Could you describe in a little more detail what you mean by this sentence: > ".....

j42 · on June 15, 2015

Sure thing.

Let's say we have two sets, and we're trying to find out how similar they are:

    setOne = ['the','brown','fox','jumped','a','log']
    setTwo = ['the','quick','brown','log','jumped','over','the','fox']

You could use an array intersection when its small, but if you want to do this efficiently at scale you need to take advantage of probabilistic data structures.

Let's say you created a HyperLogLog for each set:

    setOne = (bitfield representing setOne)
    setTwo = (bitfield representing setTwo)

Now HyperLogLogs are cool, because you can merge them together w/o losing anything. You can't retrieve the data, but you can efficiently check if a value exists inside. You can have a false positive, but never a false negative.

You might first try simple combinatorics (a la, similarity ~= |A or B| / |A ∪ B|) however this can get hairy depending upon the representation of the HyperLogLog (sparse/dense) and its respective cardinality.

Eventually you realize you can't accept an exponentially-compounding error rate, but still need the raw efficiency, and thus you sacrifice by doubling your storage cost.

Now instead of just the initial sets, you'd also build a parallel MinHash struct:

    setOne_minhashes = [<int>, <int>, <int>]
    setTwo_minhashes = [<int>, <int>, <int>]

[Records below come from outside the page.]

Relaxed structures: In0.5Ga0.5As/In0.3125Al0.6875As on In0.375Ga0.625As(001)

Each layer is strained to the substrate's lattice, and an alloy is one quasirandom cell.

A superlattice of the two layers (Al15As48Ga12In21), relaxed in r2SCAN:
96
Lattice="8.2222 0 0 0 8.2222 0 0 0 35.0716" pbc="T T T"
Ga 0.006 4.15 0.705
Ga 4.103 4.143 0.719
In 0 8.188 0.717
Ga 4.105 8.183 0.728
As 2.052 4.14 2.066
As 6.166 4.189 2.092
As 6.058 8.132 2.203
As 2.16 8.208 2.176
Ga 6.125 6.123 3.618
In 2.099 2.101 3.678
In 6.131 2.087 3.662
In 2.087 6.135 3.721
As 8.086 6.164 5.075
As 0 2.049 5.195
As 4.241 6.062 5.196
As 4.121 2.165 5.317
In 8.18 4.146 6.717
Ga 4.16 4.152 6.728
In 4.155 8.189 6.726
In 8.171 8.178 6.722
As 2.159 4.219 8.139
As 6.066 4.114 8.264
As 2.051 8.112 8.252
As 6.163 0.007 8.378
In 2.086 2.088 9.667
Ga 6.129 2.094 9.688
Ga 2.093 6.129 9.661
Ga 6.137 6.138 9.674
As 0.001 6.068 10.989
As 8.113 2.16 11.097
As 4.117 6.163 11.092
As 4.215 2.051 11.199
Ga 4.146 4.141 12.51
Ga 8.175 4.151 12.501
Ga 4.156 8.183 12.525
In 8.18 8.19 12.526
As 2.051 4.106 13.794
As 2.166 0.014 13.915
As 6.158 4.216 13.945
As 6.056 8.11 14.065
In 2.091 6.129 15.418
In 2.102 2.103 15.457
In 6.122 2.09 15.481
Ga 6.117 6.122 15.499
As 8.149 6.159 16.863
As 0.011 2.054 16.985
As 4.167 6.04 17.002
As 4.101 2.174 17.124
In 0.016 4.146 18.513
In 0.016 8.179 18.502
In 4.094 8.184 18.507
Al 4.102 4.144 18.558
As 6.082 4.211 19.983
As 2.144 4.131 20.066
As 6.169 8.129 20.055
As 2.054 8.211 20.139
Al 2.068 2.072 21.466
In 6.157 2.076 21.48
Al 2.068 6.156 21.486
Al 6.157 6.154 21.454
As 8.204 6.155 22.837
As 0.102 2.063 22.945
As 4.132 6.167 22.855
As 4.01 2.057 22.962
Al 4.115 4.141 24.262
Al 8.219 4.139 24.261
Al 4.115 8.193 24.264
Al 8.219 8.191 24.263
As 2.056 4.222 25.585
As 2.065 8.115 25.604
As 6.157 0.002 25.668
As 6.166 4.109 25.651
Al 6.154 6.155 27.05
In 2.074 2.067 27.057
Al 6.152 2.067 27.06
Al 2.07 6.156 27.054
As 4.1 6.079 28.443
As 0.012 6.167 28.371
As 8.124 2.052 28.487
As 4.213 2.142 28.559
In 0.012 4.146 30.016
Al 4.111 4.145 29.966
In 0.013 8.183 30.019
In 4.106 8.187 30.008
As 6.049 4.235 31.438
As 2.184 4.107 31.505
As 2.063 0.01 31.639
As 6.167 8.109 31.574
In 6.133 2.099 32.932
Al 2.09 6.133 32.927
Al 2.096 2.095 32.964
Al 6.134 6.129 32.964
As 0.008 6.061 34.25
As 0.086 2.163 34.361
As 4.102 6.162 34.364
As 4.034 2.053 34.475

    setOne = (bitfield representing setOne)
    setTwo = (bitfield representing setTwo)
    setOneMinHash = (bitfield representation of setOne minhashes)
    setTwoMinHash = (bitfield representation of setTwo minhashes)

I won't go into excessive detail about the minhash algorithm itself, but essentially it provides a way to sample a large set of values by selecting/retaining the smallest output hashes. What that means is, you can then intersect the minhash bitfields as many times over as you like, and extract a predictably accurate similarity index in linear time with definable confidence bounds.

vixsomnis · on June 15, 2015

I don't have a background in ML (I'm still somewhat early in my CS Bachelor's degree, and I'm not focusing on ML anyway), but this is very interesting, regardless that I had to look up nearly every term you used.

I was initially thinking a directed weighted graph might work well here, but I'm assuming that would scale terribly relative to something like this.